Exemptions In Chapter 7
In this situation, the debtor’s belongings and property are acquired and liquidated to repay the outstanding debt. However, those filing under a Chapter 7 bankruptcy don’t have to lose everything they own. Bankruptcy exemptions include:
- Homestead. Federal laws limit protection up to $20,000 for homestead exemptions. State exemptions vary depending on each individual state and Texas is one of the more lenient states with the homestead exemption, often allowing unlimited value of protection over a home.
- Motor vehicle. While a car may be exempt during a Chapter 7 Dallas bankruptcy, there’s a limit as to the value actually protected. For instance, if a car is worth $40,000 and $30,000 is protected by a bankruptcy exemption, then the debtor would keep $30,000 if the property was liquidated by the bankruptcy estate.
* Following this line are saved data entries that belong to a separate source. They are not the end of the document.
Relaxed structures from a DFT study of the midpoint of the slip by 1/2[1-11] on (110) in a random bcc Mo0.75Nb0.25 alloy

They can include metastable forms and reference structures, such as a clean host or a free molecule. Learned potentials proposed many of the starting structures, and made any amorphous part.

The alloy (54 Mo and 18 Nb atoms), relaxed in r2SCAN with the slip held at 50% of its length:
72
Lattice="7.3565 -5.2018 0 1.8391 10.4036 0 -1.3793 0 13.7001" pbc="T T T"
Nb 5.966 -1.297 1.226
Mo 5.043 1.317 1.237
Mo 6.951 -3.874 1.269
Mo 3.21 -1.312 1.33
Mo 2.325 1.316 1.322
Mo 7.821 1.32 1.265
Mo 1.425 3.924 1.265
Mo 4.121 3.885 1.303
Mo 6.867 3.862 1.256
Mo 3.175 6.457 1.331
Nb 5.963 6.475 1.257
Nb 2.307 9.112 1.327
Mo 4.13 -0.011 3.536
Nb 6.892 0.037 3.526
Nb 0.479 2.596 3.512
Mo 3.251 2.592 3.501
Mo 5.964 2.601 3.527
Mo 2.315 5.229 3.532
Mo 5.03 5.203 3.53
Nb 7.798 5.184 3.527
Mo 4.142 7.811 3.542
Mo 5.029 -2.583 3.572
Mo 1.416 -0.027 3.565
Mo 1.379 7.785 3.561
Nb 6.882 -3.904 5.822
Mo 3.218 -1.322 5.799
Mo 5.967 -1.293 5.78
Nb 2.316 1.286 5.786
Mo 5.064 1.263 5.776
Mo 7.828 1.318 5.778
Mo 1.374 3.935 5.787
Nb 4.128 3.902 5.759
Mo 6.901 3.894 5.783
Mo 3.22 6.531 5.786
Mo 5.959 6.526 5.77
Mo 2.307 9.077 5.784
Mo 5.054 -2.599 8.016
Mo 1.379 -0.011 8.031
Mo 4.127 0 8.023
Nb 6.919 -0.004 8.035
Mo 0.477 2.593 8.045
Nb 5.974 2.61 8.033
Mo 2.299 5.203 8.032
Nb 5.047 5.238 8.04
Mo 7.825 5.201 8.03
Mo 1.393 7.796 8.017
Mo 4.12 7.807 8.015
Mo 3.201 2.6 8.065
Nb 3.212 -1.303 10.267
Nb 6.002 -1.325 10.28
Mo -0.437 1.309 10.265
Mo 2.307 1.333 10.271
Mo 5.056 1.31 10.303
Mo 1.397 3.897 10.295
Mo 4.122 3.904 10.291
Mo 6.878 3.912 10.279
Mo 0.459 6.497 10.295
Mo 3.205 6.485 10.273
Mo 5.973 6.488 10.264
Nb 2.279 9.111 10.258
Mo 5.05 -2.6 12.488
Mo 4.208 0.038 12.489
Mo 6.899 -0.023 12.546
Mo 0.452 2.617 12.541
Mo 3.219 2.633 12.524
Mo 5.924 2.601 12.532
Mo 5.001 5.19 12.48
Nb 7.744 5.224 12.53
Mo 4.185 7.792 12.521
Nb 1.441 0.034 12.593
Mo 2.316 5.159 12.552
Nb 1.387 7.742 12.579

The alloy (54 Mo and 18 Nb atoms), relaxed in r2SCAN with the slip held at 50% of its length:
72
Lattice="7.3565 -5.2018 0 1.8391 10.4036 0 0.4598 -1.3005 13.7015" pbc="T T T"
Mo 3.717 1.326 1.029
Mo 6.423 1.345 1.03
Mo 5.507 3.889 1.042
Nb 7.33 -1.284 1.096
Mo 4.595 -1.243 1.114
Mo 0.93 1.31 1.099
Mo 8.229 3.842 1.082
Mo 2.804 3.893 1.054
Mo 1.829 6.483 1.094
Mo 4.597 6.45 1.113
Nb 5.505 -3.916 1.156
Nb 1.869 -1.316 1.15
Nb 2.342 1.267 3.49
Mo 5.096 1.289 3.473
Mo 7.793 1.314 3.506
Nb 1.391 3.946 3.518
Mo 4.178 3.929 3.514
Mo 6.858 3.927 3.504
Mo 3.238 6.475 3.543
Nb 2.255 9.094 3.544
Mo 6.876 -3.856 3.608
Mo 3.247 -1.359 3.593
Mo 5.943 -1.315 3.584
Mo 5.965 6.504 3.611
Mo 5.056 -2.622 5.824
Mo 7.814 -2.598 5.793
Nb 1.363 0.001 5.837
Nb 4.149 -0.004 5.803
Mo 6.908 -0.039 5.784
Mo 3.211 2.638 5.787
Nb 5.97 2.596 5.76
Mo 8.743 2.589 5.783
Mo 2.308 5.219 5.78
Mo 5.059 5.229 5.787
Mo 7.805 5.22 5.797
Mo 4.136 7.782 5.809
Mo 6.888 -3.895 8.033
Mo 3.22 -1.31 8.044
Mo 5.972 -1.297 8.038
Nb 7.818 1.308 8.041
Nb 1.404 3.895 8.038
Mo 4.137 3.897 8.041
Nb 6.883 3.936 8.047
Mo 3.236 6.49 8.023
Mo 5.958 6.503 8.03
Mo 2.305 9.108 8.05
Mo 2.312 1.297 8.059
Mo 5.041 1.301 8.067
Nb 5.056 -2.607 10.284
Nb 7.831 -2.621 10.308
Mo 1.385 0.017 10.272
Mo 4.146 0.035 10.278
Mo 6.888 0.008 10.307
Mo 3.238 2.599 10.298
Mo 5.968 2.603 10.303
Mo 8.715 2.615 10.284
Mo 2.301 5.19 10.301
Mo 5.06 5.176 10.289
Mo 7.814 5.191 10.298
Nb 4.119 7.809 10.26
Mo 6.873 -3.899 12.537
Nb 3.256 -1.27 12.529
Mo 6.006 -1.288 12.534
Mo 2.297 1.328 12.535
Mo 5.064 1.322 12.512
Mo 7.796 1.298 12.527
Mo 1.386 3.897 12.536
Mo 4.151 3.877 12.538
Mo 6.868 3.893 12.53
Nb 3.221 6.452 12.543
Mo 5.996 6.47 12.568
Nb 2.269 9.123 12.553

The alloy (54 Mo and 18 Nb atoms), relaxed in r2SCAN with the slip held at 50% of its length:
72
Lattice="7.3565 -5.2018 0 1.8391 10.4036 0 -0.4598 1.3005 13.701" pbc="T T T"
Mo 4.597 -1.282 1.098
Nb 7.346 -1.307 1.083
Mo 0.952 1.302 1.098
Mo 3.711 1.305 1.095
Mo 6.424 1.307 1.075
Mo 2.789 3.918 1.072
Mo 5.508 3.896 1.067
Mo 8.24 3.86 1.101
Mo 1.829 6.503 1.079
Mo 4.586 6.489 1.085
Nb 7.344 6.489 1.11
Nb 3.688 9.108 1.159
Nb 1.863 2.564 3.31
Mo 4.648 2.604 3.298
Mo 7.332 2.657 3.298
Mo 3.692 5.195 3.289
Mo 6.4 5.206 3.324
Mo 6.372 -2.562 3.377
Mo 2.826 -0.049 3.407
Mo 5.499 -0.003 3.353
Nb 0.908 5.267 3.382
Mo 2.775 7.761 3.383
Mo 5.517 7.783 3.363
Nb 1.832 10.397 3.41
Nb 5.049 5.202 5.738
Mo 5.024 -2.597 5.816
Mo 4.144 -0.036 5.829
Mo 6.865 0.014 5.823
Mo 6.013 2.544 5.774
Nb 0.421 2.611 5.792
Nb 3.259 2.587 5.775
Mo 7.825 5.203 5.819
Mo 2.29 5.25 5.804
Mo 1.386 7.8 5.771
Mo 4.139 7.862 5.818
Mo 1.393 -0.025 5.856
Mo 3.202 -1.299 8.05
Mo 5.98 -1.304 8.037
Mo 2.294 1.299 8.039
Mo 5.048 1.302 8.044
Mo 3.217 6.504 8.05
Mo 6.904 -3.893 8.068
Nb 7.842 1.291 8.052
Mo 1.401 3.895 8.065
Mo 4.118 3.899 8.069
Nb 6.896 3.906 8.052
Nb 5.96 6.536 8.063
Mo 2.312 9.096 8.05
Mo 5.053 -2.611 10.307
Nb 1.361 0.009 10.266
Nb 4.137 -0.002 10.285
Nb 6.914 -0.02 10.317
Mo 0.472 2.618 10.28
Mo 3.234 2.635 10.288
Mo 5.969 2.611 10.317
Mo 2.321 5.197 10.309
Mo 5.044 5.202 10.314
Mo 7.793 5.213 10.294
Mo 1.377 7.788 10.314
Mo 4.135 7.779 10.3
Mo 5.958 -1.297 12.531
Nb 2.349 1.326 12.543
Mo 7.824 1.299 12.547
Mo 4.15 3.918 12.541
Mo 6.865 3.907 12.545
Mo 3.229 6.475 12.55
Mo 5.941 6.493 12.536
Nb 2.284 9.06 12.549
Nb 6.871 -3.881 12.557
Mo 3.23 -1.325 12.565
Mo 5.087 1.315 12.551
Mo 1.395 3.916 12.551

The alloy (54 Mo and 18 Nb atoms), relaxed in r2SCAN with the slip held at 50% of its length:
72
Lattice="7.3565 -5.2018 0 1.8391 10.4036 0 1.3793 0 13.7047" pbc="T T T"
Mo 4.592 -1.287 1.115
Nb 7.339 -1.307 1.091
Mo 0.943 1.316 1.094
Mo 3.707 1.315 1.115
Mo 6.417 1.312 1.082
Mo 2.798 3.913 1.088
Mo 5.511 3.895 1.101
Mo 8.238 3.858 1.104
Mo 1.842 6.494 1.089
Mo 4.597 6.479 1.101
Nb 7.338 6.493 1.116
Nb 3.692 9.107 1.144
Nb 8.27 0.037 3.329
Nb 1.86 2.594 3.346
Mo 4.635 2.587 3.336
Mo 7.325 2.609 3.33
Mo 3.722 5.206 3.34
Nb 9.183 5.193 3.344
Mo 2.788 7.776 3.347
Mo 6.402 -2.578 3.392
Mo 2.787 -0.019 3.38
Mo 5.498 -0.002 3.358
Mo 6.396 5.202 3.361
Mo 5.511 7.813 3.356
Mo 8.312 3.892 5.539
Mo 1.853 6.51 5.516
Mo 4.591 -1.321 5.617
Mo 7.351 -1.276 5.617
Nb 3.739 1.282 5.642
Mo 6.521 1.273 5.628
Mo 2.721 3.909 5.574
Mo 4.567 6.529 5.633
Mo 7.285 6.532 5.553
Mo 3.675 9.079 5.609
Nb 0.859 1.302 5.695
Nb 5.531 3.905 5.662
Mo 5.076 -2.604 8.03
Nb 8.728 2.605 7.998
Nb 2.315 5.201 7.999
Nb 7.824 5.225 8.004
Mo 7.811 -2.574 8.08
Mo 1.438 -0.012 8.079
Mo 4.127 -0.007 8.075
Mo 6.823 0.016 8.07
Mo 3.194 2.598 8.084
Mo 5.903 2.583 8.109
Mo 5.074 5.209 8.127
Mo 4.214 7.79 8.058
Mo 6.903 -3.925 10.315
Nb 3.205 -1.304 10.275
Nb 5.971 -1.298 10.299
Nb 8.744 -1.307 10.328
Mo 2.307 1.322 10.311
Mo 7.803 1.321 10.321
Mo 5.052 1.351 10.318
Mo 4.15 3.91 10.33
Mo 6.901 3.892 10.334
Mo 9.632 3.903 10.292
Mo 3.21 6.492 10.321
Mo 6.001 6.457 10.308
Mo 7.787 -2.591 12.539
Mo 7.789 5.184 12.548
Mo 5.074 -2.633 12.574
Nb 1.354 0.014 12.564
Nb 4.188 0.028 12.554
Mo 6.917 0.023 12.566
Mo 3.223 2.625 12.572
Mo 5.986 2.625 12.56
Mo 8.709 2.603 12.564
Mo 2.302 5.206 12.561
Mo 5.075 5.17 12.565
Nb 4.134 7.748 12.553

The alloy (54 Mo and 18 Nb atoms), relaxed in r2SCAN with the slip held at 50% of its length:
72
Lattice="7.3565 -5.2018 0 1.8391 10.4036 0 -1.3793 0 13.7052" pbc="T T T"
Nb 5.497 -3.906 1.12
Nb 1.856 -1.297 1.145
Mo 4.595 -1.287 1.111
Nb 7.337 -1.308 1.097
Mo 0.94 1.313 1.093
Mo 3.706 1.312 1.113
Mo 6.42 1.306 1.107
Mo 2.793 3.915 1.103
Mo 5.513 3.897 1.127
Mo 8.24 3.858 1.125
Mo 1.841 6.494 1.112
Mo 4.596 6.485 1.117
Nb 1.857 2.6 3.344
Mo 4.619 2.599 3.337
Mo 3.689 -2.6 3.36
Mo 6.406 -2.575 3.403
Nb -0.017 -0.024 3.354
Mo 2.793 -0.026 3.371
Mo 5.5 0.005 3.362
Mo 7.338 2.605 3.359
Nb 0.916 5.243 3.369
Mo 3.702 5.216 3.359
Mo 6.407 5.2 3.368
Mo 2.775 7.769 3.38
Mo 5.503 -3.886 5.589
Mo 1.863 -1.344 5.575
Mo 4.593 -1.317 5.612
Mo 7.333 -1.278 5.619
Nb 0.908 1.295 5.642
Nb 3.693 1.297 5.615
Mo 6.441 1.272 5.624
Mo 2.739 3.949 5.631
Nb 5.515 3.899 5.605
Mo 8.286 3.883 5.609
Mo 1.842 6.521 5.613
Mo 4.611 6.517 5.606
Mo 3.696 -2.602 7.823
Mo 6.44 -2.598 7.815
Mo 0.068 0.001 7.776
Mo 2.755 -0.008 7.841
Mo 3.67 5.201 7.843
Mo 2.834 7.782 7.804
Mo 5.443 0.006 7.861
Mo 1.826 2.599 7.898
Mo 4.528 2.621 7.922
Nb 7.35 2.603 7.931
Nb 0.905 5.184 7.945
Nb 6.461 5.241 7.922
Mo -0.472 1.321 10.248
Nb 2.203 9.118 10.21
Nb 3.201 -1.291 10.255
Nb 6.038 -1.31 10.285
Mo 5.07 1.314 10.338
Mo 2.318 1.351 10.313
Mo 3.21 6.467 10.272
Mo 5.972 6.509 10.34
Mo 1.45 3.876 10.394
Mo 4.166 3.917 10.351
Mo 6.827 3.887 10.388
Mo 0.47 6.462 10.413
Mo 5.03 -2.589 12.531
Nb 1.427 0.026 12.535
Mo 4.169 0.005 12.561
Mo 6.899 -0.005 12.585
Mo 0.467 2.622 12.578
Mo 3.241 2.609 12.59
Mo 5.94 2.603 12.598
Mo 2.329 5.165 12.597
Mo 5.012 5.196 12.569
Nb 7.79 5.229 12.581
Nb 1.383 7.761 12.574
Mo 4.139 7.785 12.564

The alloy (54 Mo and 18 Nb atoms), relaxed in r2SCAN with the slip held at 50% of its length:
72
Lattice="7.3565 -5.2018 0 1.8391 10.4036 0 0.4598 -1.3005 13.7009" pbc="T T T"
Nb 5.487 -3.907 1.133
Nb 1.845 -1.296 1.145
Mo 4.585 -1.287 1.137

- Personal property. Those who file for a bankruptcy don’t have to worry about losing important family heirlooms and other sentimental property, as some personal property is covered by bankruptcy exemptions. It’s important to note, though, that there’s usually a per item limit to these exemptions.
Exemptions In Chapter 13
Since a Chapter 13 Dallas bankruptcy requires you to pay back part or all of your debts over time, the exemptions determine your monthly payment. Under Chapter 13, you pay back the worth of the property that you would have otherwise lost if you had filed under Chapter 7 – this is where bankruptcy exemptions come into play. What property you would have kept or lost under Chapter 7 determines your payments in Chapter 13. Since each state has different exemption regulations, those seeking to file for a Dallas bankruptcy should seek the advice of an attorney for the latest exemption laws.